_WORK TASK_
Please return every line below that contains the string "found".

+++

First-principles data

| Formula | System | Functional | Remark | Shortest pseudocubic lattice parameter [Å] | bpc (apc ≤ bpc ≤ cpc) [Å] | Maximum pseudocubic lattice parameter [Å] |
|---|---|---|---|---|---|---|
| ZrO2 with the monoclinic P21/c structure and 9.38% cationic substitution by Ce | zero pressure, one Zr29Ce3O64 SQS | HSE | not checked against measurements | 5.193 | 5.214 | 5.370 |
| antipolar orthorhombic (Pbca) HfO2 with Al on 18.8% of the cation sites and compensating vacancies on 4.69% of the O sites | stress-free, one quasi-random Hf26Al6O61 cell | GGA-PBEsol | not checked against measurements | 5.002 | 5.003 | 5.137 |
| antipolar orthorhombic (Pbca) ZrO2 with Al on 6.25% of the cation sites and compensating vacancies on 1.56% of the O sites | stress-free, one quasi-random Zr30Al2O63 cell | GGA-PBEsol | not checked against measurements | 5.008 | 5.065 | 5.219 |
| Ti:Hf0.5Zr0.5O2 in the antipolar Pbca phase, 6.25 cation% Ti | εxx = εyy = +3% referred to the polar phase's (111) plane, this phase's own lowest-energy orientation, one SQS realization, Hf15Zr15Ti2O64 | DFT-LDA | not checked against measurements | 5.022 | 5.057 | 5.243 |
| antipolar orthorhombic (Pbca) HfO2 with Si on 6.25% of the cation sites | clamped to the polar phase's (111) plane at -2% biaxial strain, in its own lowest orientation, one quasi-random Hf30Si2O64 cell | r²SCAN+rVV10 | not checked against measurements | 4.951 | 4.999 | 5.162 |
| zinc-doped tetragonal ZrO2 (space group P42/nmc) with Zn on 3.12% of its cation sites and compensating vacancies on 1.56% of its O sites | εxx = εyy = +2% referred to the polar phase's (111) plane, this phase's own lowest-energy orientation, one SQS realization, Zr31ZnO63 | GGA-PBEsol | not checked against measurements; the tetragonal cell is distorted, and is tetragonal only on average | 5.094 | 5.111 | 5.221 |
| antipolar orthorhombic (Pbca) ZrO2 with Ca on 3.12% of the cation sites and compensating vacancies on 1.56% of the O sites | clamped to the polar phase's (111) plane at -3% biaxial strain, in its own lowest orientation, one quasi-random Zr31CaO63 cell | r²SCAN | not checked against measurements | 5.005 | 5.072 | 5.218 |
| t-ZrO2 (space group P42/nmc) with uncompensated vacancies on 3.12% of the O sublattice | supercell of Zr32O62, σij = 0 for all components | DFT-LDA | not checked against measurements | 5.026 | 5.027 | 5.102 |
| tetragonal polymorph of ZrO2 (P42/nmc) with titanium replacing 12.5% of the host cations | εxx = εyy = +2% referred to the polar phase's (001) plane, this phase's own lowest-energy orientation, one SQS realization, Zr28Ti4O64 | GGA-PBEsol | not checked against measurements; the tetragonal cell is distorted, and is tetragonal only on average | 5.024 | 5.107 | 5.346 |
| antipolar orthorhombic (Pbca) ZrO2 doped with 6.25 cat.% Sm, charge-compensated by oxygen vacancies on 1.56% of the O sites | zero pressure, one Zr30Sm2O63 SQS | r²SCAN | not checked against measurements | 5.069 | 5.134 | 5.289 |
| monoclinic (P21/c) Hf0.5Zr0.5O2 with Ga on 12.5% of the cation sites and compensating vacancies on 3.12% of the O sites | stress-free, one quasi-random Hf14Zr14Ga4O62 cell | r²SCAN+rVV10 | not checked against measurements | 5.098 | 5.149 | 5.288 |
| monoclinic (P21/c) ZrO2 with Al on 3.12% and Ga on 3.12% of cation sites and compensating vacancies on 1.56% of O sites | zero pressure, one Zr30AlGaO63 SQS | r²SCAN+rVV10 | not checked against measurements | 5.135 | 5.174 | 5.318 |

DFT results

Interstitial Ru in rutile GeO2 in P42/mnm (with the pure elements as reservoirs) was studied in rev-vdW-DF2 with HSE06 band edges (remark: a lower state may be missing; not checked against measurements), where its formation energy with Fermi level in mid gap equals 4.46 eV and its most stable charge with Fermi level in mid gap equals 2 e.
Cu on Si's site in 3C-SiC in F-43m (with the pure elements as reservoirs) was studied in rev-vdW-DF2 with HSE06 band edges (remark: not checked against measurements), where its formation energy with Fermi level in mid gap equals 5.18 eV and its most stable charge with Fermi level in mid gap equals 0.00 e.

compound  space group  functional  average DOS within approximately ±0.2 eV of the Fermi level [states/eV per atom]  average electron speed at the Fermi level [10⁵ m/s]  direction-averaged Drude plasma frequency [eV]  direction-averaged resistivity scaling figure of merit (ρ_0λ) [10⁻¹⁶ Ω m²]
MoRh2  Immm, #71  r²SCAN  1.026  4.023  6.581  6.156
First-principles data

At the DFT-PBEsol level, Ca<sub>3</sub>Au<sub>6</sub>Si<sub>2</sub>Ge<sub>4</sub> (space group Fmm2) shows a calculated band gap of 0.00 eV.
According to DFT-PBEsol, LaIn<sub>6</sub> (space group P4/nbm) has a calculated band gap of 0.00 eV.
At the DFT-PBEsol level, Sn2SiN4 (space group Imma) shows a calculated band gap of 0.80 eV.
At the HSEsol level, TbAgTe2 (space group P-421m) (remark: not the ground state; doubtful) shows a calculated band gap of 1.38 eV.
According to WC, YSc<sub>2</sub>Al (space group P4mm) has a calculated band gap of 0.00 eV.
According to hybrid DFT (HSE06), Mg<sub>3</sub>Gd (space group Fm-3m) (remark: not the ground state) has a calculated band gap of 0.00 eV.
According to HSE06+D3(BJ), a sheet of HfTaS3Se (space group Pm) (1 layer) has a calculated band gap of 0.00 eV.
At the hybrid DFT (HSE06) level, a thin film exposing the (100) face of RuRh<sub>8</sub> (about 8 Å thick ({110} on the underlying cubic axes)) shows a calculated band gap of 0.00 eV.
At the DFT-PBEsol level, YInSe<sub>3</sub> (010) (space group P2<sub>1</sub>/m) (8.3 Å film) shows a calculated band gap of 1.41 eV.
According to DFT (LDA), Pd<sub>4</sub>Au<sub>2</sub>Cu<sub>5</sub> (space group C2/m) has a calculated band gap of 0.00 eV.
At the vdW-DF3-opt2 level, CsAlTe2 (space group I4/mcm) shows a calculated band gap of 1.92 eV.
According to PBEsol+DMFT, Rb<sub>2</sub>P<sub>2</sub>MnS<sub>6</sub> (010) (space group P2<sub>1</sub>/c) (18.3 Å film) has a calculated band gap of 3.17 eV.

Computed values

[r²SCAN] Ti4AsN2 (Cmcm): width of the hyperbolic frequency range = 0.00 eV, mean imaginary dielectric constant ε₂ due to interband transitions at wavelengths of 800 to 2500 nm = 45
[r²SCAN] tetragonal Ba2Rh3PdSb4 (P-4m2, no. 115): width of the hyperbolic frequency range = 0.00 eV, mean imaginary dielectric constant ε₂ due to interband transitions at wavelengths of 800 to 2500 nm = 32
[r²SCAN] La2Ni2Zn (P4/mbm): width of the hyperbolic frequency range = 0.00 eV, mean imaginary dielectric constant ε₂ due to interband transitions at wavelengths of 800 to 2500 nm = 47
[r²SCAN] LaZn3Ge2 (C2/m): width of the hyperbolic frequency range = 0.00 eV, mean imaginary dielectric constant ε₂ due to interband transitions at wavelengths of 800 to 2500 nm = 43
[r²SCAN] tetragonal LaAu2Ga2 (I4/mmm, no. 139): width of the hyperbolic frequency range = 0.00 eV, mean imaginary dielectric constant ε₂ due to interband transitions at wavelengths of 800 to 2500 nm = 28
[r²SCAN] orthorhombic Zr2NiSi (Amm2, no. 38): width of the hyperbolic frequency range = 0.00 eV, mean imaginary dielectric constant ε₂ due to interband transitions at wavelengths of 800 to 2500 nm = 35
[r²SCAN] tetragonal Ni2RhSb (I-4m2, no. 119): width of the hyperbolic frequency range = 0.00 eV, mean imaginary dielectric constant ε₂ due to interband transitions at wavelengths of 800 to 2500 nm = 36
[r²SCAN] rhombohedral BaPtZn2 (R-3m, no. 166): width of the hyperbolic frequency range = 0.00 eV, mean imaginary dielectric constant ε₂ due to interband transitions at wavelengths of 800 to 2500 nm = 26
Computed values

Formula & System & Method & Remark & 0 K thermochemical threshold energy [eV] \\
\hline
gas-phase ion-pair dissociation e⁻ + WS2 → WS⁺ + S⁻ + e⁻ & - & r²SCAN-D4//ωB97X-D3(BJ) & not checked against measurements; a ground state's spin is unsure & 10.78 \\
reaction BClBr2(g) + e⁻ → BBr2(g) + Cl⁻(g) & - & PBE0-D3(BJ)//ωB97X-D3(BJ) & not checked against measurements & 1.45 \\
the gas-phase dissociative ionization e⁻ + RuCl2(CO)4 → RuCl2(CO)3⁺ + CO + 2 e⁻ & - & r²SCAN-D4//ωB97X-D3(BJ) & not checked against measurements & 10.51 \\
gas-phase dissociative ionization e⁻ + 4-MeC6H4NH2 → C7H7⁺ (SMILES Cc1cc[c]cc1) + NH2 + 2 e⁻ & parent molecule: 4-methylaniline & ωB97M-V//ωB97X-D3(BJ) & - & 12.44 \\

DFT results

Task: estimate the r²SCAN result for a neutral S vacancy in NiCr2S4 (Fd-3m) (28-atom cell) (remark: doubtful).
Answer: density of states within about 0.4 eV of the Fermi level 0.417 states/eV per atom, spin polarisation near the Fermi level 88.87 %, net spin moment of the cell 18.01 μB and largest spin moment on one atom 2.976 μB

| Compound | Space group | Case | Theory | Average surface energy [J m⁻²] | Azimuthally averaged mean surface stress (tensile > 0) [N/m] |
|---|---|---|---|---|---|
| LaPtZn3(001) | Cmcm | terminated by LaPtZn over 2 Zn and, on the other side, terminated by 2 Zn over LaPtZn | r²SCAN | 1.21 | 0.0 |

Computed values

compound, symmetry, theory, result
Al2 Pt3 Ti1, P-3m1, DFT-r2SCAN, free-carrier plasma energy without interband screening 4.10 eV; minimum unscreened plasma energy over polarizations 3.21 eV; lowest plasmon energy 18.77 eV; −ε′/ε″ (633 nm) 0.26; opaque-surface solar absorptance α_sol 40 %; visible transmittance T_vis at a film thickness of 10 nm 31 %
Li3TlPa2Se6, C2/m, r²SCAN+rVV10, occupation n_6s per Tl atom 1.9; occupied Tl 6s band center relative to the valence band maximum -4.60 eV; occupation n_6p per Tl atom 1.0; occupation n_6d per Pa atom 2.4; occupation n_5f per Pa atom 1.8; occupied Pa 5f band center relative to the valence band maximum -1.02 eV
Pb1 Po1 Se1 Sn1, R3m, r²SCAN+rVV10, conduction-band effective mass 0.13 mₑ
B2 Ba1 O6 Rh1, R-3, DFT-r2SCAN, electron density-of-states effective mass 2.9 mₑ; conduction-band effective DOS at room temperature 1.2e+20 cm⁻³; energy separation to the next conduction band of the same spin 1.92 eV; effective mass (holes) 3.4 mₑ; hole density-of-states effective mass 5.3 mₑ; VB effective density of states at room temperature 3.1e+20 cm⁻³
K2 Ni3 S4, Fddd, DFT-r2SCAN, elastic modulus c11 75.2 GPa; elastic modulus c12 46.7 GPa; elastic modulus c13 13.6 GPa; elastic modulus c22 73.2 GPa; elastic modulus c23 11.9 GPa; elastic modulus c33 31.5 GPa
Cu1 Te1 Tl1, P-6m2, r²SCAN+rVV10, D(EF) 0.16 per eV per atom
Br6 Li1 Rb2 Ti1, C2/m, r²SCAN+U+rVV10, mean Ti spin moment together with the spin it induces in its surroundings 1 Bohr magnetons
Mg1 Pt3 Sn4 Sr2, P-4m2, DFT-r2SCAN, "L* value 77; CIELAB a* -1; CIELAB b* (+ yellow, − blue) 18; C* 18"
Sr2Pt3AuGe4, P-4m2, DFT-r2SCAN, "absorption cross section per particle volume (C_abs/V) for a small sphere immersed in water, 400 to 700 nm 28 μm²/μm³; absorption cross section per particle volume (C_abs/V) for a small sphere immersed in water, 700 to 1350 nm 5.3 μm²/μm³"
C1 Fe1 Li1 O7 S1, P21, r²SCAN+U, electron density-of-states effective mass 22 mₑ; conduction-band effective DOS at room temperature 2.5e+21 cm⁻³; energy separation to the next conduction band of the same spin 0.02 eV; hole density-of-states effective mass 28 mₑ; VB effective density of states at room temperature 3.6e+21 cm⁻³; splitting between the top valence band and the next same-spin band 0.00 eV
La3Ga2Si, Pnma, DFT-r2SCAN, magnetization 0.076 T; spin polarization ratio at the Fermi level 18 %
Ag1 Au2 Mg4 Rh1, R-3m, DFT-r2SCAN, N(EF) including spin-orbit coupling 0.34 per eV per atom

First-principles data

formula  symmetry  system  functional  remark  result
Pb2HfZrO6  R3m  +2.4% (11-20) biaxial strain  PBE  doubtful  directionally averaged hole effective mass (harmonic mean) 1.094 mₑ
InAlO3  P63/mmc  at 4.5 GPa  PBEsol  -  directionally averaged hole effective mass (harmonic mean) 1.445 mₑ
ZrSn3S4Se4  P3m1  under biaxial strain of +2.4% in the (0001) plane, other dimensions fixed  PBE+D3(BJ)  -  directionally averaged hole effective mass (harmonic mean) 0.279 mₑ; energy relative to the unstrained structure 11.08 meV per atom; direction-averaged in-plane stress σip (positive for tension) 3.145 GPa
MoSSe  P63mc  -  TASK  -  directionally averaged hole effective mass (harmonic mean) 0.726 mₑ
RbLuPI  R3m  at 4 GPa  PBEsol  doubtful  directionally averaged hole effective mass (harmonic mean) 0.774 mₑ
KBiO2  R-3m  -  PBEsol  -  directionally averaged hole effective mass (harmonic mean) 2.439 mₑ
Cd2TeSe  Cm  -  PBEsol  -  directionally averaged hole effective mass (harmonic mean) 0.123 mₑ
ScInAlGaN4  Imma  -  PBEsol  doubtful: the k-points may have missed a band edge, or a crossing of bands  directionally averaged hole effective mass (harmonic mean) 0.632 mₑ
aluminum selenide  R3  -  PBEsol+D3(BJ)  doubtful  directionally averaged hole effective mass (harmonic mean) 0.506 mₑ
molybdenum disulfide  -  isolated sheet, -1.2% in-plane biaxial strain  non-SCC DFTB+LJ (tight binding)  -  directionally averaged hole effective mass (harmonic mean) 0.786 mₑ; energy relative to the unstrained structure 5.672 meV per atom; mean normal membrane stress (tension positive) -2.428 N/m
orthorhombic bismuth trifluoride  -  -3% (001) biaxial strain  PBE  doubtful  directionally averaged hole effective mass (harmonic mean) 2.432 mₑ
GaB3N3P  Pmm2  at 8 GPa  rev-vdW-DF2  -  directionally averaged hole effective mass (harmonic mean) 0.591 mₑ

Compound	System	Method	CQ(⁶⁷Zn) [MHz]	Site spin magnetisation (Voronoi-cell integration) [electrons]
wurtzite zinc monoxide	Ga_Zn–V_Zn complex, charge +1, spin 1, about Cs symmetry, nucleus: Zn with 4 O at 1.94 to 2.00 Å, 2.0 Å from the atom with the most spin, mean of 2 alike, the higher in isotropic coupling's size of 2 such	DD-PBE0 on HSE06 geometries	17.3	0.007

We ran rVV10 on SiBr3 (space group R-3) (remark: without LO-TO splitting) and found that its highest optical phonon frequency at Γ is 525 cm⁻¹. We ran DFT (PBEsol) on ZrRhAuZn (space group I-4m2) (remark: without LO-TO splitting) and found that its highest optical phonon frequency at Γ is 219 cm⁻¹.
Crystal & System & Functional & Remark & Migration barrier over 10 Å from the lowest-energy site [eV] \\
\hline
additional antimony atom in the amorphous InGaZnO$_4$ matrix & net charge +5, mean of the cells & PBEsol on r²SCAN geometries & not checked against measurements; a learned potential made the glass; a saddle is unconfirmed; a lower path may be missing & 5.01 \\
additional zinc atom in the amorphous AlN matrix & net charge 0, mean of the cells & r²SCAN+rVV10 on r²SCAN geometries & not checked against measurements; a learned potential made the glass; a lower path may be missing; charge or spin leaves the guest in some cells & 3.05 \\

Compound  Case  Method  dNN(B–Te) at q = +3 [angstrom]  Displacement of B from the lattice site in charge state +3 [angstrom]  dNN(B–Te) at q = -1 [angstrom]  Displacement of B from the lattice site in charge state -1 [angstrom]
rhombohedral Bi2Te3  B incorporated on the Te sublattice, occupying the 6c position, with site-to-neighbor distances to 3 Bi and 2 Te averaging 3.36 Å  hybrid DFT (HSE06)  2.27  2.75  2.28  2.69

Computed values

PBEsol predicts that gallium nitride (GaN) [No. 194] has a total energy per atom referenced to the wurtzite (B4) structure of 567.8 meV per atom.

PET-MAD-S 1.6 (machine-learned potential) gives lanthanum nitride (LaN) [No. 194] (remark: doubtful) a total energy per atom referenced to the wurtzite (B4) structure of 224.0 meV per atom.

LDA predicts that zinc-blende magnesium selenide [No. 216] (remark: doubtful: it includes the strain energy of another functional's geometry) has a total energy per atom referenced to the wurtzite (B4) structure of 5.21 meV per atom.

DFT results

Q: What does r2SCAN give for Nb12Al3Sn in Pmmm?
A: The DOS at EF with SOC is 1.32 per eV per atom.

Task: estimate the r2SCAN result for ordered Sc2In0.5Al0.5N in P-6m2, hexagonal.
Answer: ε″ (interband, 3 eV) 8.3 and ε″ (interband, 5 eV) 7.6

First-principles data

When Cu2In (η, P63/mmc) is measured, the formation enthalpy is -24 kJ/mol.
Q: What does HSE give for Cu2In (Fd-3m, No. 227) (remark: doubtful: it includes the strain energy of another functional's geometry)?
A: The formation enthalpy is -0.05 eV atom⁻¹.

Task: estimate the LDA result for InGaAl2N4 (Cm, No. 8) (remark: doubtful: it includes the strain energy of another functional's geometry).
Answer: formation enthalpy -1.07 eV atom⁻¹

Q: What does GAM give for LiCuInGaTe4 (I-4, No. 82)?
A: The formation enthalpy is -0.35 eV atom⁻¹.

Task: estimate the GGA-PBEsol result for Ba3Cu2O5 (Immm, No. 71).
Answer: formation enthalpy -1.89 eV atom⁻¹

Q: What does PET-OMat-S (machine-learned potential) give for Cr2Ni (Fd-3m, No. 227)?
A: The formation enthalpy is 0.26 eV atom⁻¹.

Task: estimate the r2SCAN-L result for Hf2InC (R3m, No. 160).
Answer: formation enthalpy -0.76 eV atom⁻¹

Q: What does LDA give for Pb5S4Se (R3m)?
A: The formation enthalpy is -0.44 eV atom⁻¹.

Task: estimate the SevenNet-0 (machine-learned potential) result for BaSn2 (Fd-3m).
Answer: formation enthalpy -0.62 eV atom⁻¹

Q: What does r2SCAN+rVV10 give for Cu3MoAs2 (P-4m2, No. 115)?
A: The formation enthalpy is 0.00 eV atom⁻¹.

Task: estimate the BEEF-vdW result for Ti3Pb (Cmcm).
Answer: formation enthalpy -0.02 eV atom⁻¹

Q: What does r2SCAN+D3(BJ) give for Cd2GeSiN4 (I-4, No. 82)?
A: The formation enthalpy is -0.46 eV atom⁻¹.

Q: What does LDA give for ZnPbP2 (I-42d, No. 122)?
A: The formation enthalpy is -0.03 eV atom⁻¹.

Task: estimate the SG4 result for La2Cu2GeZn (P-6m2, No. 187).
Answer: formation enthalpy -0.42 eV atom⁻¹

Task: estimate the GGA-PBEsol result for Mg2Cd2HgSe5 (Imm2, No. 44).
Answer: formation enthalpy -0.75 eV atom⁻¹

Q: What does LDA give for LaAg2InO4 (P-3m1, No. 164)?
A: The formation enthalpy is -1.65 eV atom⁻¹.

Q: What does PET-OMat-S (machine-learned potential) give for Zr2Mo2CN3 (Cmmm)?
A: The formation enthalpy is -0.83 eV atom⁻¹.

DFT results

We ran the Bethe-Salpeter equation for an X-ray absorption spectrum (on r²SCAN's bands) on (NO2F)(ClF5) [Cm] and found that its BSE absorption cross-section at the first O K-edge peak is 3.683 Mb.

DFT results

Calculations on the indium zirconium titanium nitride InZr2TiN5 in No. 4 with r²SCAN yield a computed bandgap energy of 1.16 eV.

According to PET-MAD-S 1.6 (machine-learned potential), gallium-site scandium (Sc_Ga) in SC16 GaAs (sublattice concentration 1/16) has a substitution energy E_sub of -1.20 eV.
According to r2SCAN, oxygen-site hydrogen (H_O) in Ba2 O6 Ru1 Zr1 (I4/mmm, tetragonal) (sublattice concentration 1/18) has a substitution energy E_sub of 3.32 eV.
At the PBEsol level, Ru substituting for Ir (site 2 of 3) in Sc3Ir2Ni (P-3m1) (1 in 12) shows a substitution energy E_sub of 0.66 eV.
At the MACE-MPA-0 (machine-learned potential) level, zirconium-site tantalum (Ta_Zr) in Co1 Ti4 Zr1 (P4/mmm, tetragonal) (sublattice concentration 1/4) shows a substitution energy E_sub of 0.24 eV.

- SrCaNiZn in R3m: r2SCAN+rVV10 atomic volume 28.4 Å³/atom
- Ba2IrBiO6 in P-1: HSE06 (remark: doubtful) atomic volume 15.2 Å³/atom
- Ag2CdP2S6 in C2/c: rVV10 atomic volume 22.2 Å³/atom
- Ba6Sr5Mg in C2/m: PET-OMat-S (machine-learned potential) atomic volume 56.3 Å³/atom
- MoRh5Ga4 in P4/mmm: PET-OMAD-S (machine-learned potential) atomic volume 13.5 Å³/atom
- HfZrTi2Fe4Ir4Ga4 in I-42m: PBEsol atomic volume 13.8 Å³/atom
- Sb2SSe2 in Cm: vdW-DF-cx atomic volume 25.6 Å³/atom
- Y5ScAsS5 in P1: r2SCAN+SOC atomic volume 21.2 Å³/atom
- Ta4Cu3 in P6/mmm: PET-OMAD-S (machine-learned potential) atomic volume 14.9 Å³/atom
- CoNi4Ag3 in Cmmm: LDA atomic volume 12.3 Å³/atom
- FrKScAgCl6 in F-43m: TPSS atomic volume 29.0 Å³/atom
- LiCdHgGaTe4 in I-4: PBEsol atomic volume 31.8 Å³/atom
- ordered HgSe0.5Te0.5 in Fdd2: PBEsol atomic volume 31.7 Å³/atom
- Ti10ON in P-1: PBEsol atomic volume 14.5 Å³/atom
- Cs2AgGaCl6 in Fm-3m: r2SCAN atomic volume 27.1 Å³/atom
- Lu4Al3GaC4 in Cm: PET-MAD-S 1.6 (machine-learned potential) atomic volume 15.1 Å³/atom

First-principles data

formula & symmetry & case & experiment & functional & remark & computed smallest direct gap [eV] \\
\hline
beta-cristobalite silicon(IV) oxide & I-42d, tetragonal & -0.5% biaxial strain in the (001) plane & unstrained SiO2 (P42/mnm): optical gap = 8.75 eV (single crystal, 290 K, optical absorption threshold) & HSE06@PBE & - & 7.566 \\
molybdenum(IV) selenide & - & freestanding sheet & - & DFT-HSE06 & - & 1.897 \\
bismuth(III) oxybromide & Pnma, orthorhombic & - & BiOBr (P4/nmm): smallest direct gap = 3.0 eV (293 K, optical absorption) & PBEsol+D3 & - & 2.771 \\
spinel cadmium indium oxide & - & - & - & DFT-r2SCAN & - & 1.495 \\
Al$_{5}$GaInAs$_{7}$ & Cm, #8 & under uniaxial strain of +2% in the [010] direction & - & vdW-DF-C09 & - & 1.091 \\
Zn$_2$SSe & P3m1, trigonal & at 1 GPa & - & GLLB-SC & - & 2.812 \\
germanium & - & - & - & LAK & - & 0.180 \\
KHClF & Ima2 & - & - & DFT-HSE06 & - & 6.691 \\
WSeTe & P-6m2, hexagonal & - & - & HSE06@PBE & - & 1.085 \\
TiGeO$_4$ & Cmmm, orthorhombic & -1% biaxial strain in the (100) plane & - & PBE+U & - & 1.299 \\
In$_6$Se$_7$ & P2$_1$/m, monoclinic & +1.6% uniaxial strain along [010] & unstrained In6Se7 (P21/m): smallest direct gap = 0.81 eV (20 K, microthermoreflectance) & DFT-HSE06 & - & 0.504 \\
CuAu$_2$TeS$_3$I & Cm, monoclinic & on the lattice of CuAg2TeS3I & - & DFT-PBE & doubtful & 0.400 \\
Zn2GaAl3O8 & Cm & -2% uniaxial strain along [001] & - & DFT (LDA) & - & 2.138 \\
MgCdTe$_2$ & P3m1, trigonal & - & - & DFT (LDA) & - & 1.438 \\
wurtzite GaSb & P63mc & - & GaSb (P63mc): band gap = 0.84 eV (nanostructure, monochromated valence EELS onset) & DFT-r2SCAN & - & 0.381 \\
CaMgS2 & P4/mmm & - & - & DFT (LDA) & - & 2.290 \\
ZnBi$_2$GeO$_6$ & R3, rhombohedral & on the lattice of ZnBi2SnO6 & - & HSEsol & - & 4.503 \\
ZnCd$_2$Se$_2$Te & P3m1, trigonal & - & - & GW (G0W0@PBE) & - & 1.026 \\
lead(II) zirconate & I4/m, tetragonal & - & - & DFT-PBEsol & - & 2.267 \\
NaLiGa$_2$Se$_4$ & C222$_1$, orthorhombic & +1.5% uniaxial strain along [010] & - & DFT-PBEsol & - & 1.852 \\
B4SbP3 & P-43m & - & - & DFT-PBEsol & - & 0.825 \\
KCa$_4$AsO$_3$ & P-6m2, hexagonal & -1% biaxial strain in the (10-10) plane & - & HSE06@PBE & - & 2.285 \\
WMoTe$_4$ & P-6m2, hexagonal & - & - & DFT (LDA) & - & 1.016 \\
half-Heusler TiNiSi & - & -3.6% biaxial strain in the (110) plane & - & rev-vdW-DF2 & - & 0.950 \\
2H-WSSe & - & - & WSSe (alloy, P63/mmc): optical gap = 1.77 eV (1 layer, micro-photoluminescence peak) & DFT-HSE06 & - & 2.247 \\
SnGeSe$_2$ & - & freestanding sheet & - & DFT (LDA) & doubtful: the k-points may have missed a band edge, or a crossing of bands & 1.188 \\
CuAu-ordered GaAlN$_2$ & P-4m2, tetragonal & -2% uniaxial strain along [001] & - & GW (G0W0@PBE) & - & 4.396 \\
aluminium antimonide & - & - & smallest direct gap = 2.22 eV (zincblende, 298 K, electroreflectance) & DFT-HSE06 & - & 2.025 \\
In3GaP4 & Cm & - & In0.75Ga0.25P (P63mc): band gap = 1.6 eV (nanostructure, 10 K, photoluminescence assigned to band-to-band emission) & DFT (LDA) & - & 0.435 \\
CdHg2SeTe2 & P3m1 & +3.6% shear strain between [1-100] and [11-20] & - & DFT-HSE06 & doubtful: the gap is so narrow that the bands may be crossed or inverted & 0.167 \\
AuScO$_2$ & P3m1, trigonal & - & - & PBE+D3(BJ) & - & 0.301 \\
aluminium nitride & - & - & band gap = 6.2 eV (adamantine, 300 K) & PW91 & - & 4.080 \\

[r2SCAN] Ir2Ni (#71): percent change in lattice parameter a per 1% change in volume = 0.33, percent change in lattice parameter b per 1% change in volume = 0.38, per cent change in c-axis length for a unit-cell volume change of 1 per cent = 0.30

+++

_SOLUTION TO THIS PROBLEM_
We ran rVV10 on SiBr3 (space group R-3) (remark: without LO-TO splitting) and found that its highest optical phonon frequency at Γ is 525 cm⁻¹. We ran DFT (PBEsol) on ZrRhAuZn (space group I-4m2) (remark: without LO-TO splitting) and found that its highest optical phonon frequency at Γ is 219 cm⁻¹.
We ran the Bethe-Salpeter equation for an X-ray absorption spectrum (on r²SCAN's bands) on (NO2F)(ClF5) [Cm] and found that its BSE absorption cross-section at the first O K-edge peak is 3.683 Mb.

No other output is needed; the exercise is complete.